### Goal of the exercise
For the entries below, the result should be an exact transcription of the lines from the one with "(C2): DFT (r2SCAN)" up to and including the one with "energy 1.22 eV", and only those.

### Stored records
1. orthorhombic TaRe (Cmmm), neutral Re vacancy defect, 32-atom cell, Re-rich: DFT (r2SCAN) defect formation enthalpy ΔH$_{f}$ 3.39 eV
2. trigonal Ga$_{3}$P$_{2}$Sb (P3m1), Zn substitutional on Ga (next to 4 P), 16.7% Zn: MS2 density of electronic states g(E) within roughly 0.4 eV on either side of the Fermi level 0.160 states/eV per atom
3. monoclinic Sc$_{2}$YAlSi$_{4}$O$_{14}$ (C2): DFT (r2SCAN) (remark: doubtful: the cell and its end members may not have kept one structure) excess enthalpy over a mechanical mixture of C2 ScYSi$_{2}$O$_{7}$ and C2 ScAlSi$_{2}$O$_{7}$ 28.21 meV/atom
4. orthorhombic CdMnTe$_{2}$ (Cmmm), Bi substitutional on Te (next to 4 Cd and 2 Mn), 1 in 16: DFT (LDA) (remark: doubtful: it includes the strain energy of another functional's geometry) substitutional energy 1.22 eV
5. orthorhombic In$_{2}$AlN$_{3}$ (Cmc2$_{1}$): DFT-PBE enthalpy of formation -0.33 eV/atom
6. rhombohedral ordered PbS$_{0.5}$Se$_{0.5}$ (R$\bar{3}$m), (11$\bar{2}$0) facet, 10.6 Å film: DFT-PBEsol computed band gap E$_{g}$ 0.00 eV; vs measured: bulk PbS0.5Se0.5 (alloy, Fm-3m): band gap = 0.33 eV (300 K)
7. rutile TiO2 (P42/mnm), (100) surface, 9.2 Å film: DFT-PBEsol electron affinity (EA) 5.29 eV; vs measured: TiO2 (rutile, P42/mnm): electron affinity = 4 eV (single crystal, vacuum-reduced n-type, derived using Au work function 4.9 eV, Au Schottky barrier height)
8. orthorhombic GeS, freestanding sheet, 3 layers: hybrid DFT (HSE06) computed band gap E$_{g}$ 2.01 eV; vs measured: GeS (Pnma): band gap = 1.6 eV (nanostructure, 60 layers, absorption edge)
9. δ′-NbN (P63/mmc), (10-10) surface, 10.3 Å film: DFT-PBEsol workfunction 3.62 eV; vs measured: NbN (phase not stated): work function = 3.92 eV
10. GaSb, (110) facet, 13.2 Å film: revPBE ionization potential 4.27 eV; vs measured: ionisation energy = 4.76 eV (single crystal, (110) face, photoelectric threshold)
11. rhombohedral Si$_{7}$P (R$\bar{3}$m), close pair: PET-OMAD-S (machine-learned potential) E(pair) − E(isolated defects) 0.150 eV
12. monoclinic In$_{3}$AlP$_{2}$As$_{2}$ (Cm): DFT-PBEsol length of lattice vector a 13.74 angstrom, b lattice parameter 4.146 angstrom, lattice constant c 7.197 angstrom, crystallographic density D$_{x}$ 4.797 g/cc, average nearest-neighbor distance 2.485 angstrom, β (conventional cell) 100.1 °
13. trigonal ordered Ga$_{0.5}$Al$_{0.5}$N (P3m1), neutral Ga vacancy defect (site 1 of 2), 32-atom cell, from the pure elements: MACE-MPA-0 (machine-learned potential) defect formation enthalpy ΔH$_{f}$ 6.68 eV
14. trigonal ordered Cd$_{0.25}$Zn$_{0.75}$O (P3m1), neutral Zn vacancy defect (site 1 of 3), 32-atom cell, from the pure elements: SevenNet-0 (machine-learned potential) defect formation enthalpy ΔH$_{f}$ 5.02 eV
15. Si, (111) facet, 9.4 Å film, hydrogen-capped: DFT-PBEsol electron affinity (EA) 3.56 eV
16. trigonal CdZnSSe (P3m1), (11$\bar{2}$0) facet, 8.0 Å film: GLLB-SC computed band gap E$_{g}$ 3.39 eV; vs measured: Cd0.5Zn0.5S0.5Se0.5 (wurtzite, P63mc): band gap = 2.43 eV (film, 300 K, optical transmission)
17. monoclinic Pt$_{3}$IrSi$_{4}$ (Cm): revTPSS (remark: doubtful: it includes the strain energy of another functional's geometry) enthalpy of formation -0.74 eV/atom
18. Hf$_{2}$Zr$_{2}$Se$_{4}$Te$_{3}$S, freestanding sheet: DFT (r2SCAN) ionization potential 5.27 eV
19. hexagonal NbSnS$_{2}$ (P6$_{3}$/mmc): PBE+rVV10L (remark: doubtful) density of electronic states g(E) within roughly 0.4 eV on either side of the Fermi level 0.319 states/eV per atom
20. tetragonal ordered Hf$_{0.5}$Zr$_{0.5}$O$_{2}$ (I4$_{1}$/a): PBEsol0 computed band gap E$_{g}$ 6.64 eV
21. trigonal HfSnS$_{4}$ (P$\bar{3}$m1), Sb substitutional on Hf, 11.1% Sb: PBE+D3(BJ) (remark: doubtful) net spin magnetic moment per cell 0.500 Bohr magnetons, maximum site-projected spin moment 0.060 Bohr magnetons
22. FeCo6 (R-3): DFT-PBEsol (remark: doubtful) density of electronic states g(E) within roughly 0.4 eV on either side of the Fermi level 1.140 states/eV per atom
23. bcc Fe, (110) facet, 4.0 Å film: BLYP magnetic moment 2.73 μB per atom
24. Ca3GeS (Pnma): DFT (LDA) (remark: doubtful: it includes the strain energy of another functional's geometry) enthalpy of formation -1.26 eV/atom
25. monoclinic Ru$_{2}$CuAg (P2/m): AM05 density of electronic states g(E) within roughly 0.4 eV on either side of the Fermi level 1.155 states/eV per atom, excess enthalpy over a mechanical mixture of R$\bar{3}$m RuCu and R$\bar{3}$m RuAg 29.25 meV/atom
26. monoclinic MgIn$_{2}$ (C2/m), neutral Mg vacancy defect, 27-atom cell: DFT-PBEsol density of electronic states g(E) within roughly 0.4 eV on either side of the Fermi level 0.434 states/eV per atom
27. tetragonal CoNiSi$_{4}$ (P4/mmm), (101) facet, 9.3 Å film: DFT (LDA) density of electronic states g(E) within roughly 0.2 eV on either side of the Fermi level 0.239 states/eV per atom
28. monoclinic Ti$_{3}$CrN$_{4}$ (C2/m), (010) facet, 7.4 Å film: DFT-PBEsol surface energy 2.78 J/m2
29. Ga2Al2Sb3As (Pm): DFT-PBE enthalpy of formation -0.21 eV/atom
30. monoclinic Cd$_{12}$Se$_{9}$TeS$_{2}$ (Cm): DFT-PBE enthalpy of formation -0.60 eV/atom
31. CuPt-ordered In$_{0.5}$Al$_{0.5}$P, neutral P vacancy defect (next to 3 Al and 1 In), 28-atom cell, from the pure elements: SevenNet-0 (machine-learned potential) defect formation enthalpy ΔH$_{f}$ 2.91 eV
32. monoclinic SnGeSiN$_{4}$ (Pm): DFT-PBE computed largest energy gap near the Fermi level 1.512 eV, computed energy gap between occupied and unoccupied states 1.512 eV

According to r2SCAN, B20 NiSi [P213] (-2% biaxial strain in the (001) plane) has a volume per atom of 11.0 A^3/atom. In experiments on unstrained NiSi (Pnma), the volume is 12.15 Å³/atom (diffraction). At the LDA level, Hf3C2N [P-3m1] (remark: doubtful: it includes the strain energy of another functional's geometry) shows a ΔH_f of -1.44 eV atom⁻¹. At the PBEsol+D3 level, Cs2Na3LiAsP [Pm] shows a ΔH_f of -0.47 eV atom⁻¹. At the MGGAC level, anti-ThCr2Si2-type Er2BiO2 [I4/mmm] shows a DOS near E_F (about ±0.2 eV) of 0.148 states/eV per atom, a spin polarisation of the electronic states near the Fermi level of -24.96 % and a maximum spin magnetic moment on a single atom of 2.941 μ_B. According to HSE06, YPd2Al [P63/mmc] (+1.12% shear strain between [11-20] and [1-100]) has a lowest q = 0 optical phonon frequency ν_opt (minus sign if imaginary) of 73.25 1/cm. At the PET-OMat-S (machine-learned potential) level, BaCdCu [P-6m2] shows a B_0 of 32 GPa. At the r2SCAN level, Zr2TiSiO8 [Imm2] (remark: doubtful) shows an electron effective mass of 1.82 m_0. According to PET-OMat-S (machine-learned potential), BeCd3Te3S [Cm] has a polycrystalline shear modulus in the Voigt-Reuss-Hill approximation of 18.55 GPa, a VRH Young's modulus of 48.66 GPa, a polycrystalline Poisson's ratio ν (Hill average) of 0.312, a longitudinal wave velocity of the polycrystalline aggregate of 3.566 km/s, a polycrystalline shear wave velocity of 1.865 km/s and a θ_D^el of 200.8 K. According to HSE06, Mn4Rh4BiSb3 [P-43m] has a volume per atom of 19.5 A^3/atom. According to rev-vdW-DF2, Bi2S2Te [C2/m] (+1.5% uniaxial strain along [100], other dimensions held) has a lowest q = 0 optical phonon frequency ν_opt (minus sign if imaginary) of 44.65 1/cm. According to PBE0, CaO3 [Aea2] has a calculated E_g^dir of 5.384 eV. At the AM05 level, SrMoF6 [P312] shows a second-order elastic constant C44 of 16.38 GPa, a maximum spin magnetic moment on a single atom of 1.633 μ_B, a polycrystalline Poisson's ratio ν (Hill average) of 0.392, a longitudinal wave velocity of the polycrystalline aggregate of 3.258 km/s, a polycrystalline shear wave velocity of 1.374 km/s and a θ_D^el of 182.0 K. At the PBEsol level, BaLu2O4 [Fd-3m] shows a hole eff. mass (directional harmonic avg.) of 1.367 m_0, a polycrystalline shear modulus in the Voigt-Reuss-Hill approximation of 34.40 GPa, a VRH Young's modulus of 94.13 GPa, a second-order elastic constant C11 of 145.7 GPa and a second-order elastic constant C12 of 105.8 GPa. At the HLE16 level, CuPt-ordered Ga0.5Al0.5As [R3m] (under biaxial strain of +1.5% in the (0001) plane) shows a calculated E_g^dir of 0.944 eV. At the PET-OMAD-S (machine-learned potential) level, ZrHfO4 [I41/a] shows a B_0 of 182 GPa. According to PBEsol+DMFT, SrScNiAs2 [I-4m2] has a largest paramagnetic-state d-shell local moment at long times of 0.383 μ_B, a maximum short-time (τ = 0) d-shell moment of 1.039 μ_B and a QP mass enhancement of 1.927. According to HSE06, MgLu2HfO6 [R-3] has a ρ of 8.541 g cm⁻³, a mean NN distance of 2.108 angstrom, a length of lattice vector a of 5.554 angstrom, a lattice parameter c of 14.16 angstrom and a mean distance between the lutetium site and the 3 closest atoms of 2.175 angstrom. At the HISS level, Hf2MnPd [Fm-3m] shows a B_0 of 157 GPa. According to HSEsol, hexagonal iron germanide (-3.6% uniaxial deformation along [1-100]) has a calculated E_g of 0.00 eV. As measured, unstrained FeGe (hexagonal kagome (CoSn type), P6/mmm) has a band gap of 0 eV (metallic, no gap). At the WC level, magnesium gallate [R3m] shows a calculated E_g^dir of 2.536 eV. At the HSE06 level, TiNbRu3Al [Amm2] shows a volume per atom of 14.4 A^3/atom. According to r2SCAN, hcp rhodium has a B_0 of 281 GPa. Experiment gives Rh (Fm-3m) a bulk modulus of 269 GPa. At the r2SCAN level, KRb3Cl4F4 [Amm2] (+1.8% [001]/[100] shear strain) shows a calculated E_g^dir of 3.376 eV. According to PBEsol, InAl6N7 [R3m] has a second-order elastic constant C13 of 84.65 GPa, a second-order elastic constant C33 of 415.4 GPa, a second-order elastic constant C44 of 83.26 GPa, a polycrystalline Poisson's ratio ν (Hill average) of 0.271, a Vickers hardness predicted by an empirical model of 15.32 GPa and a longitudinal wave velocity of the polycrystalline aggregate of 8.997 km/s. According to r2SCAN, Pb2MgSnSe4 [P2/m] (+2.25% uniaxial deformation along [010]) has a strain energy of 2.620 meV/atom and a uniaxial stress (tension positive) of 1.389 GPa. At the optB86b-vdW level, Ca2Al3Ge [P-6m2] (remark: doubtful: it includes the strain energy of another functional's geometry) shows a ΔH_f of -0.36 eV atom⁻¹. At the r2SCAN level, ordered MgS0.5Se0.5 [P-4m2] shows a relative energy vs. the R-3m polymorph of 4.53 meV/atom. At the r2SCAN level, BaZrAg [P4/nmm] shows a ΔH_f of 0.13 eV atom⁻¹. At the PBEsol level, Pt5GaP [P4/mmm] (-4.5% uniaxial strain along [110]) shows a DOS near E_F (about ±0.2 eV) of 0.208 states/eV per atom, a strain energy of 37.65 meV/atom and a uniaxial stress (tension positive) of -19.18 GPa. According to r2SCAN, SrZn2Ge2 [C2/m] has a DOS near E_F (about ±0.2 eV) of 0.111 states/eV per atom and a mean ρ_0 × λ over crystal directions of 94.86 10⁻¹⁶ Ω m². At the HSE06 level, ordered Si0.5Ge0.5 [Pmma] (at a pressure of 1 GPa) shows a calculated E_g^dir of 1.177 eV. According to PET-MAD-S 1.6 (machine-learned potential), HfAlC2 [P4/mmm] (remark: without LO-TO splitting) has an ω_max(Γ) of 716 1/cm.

### Output for this exercise
3. monoclinic Sc$_{2}$YAlSi$_{4}$O$_{14}$ (C2): DFT (r2SCAN) (remark: doubtful: the cell and its end members may not have kept one structure) excess enthalpy over a mechanical mixture of C2 ScYSi$_{2}$O$_{7}$ and C2 ScAlSi$_{2}$O$_{7}$ 28.21 meV/atom
4. orthorhombic CdMnTe$_{2}$ (Cmmm), Bi substitutional on Te (next to 4 Cd and 2 Mn), 1 in 16: DFT (LDA) (remark: doubtful: it includes the strain energy of another functional's geometry) substitutional energy 1.22 eV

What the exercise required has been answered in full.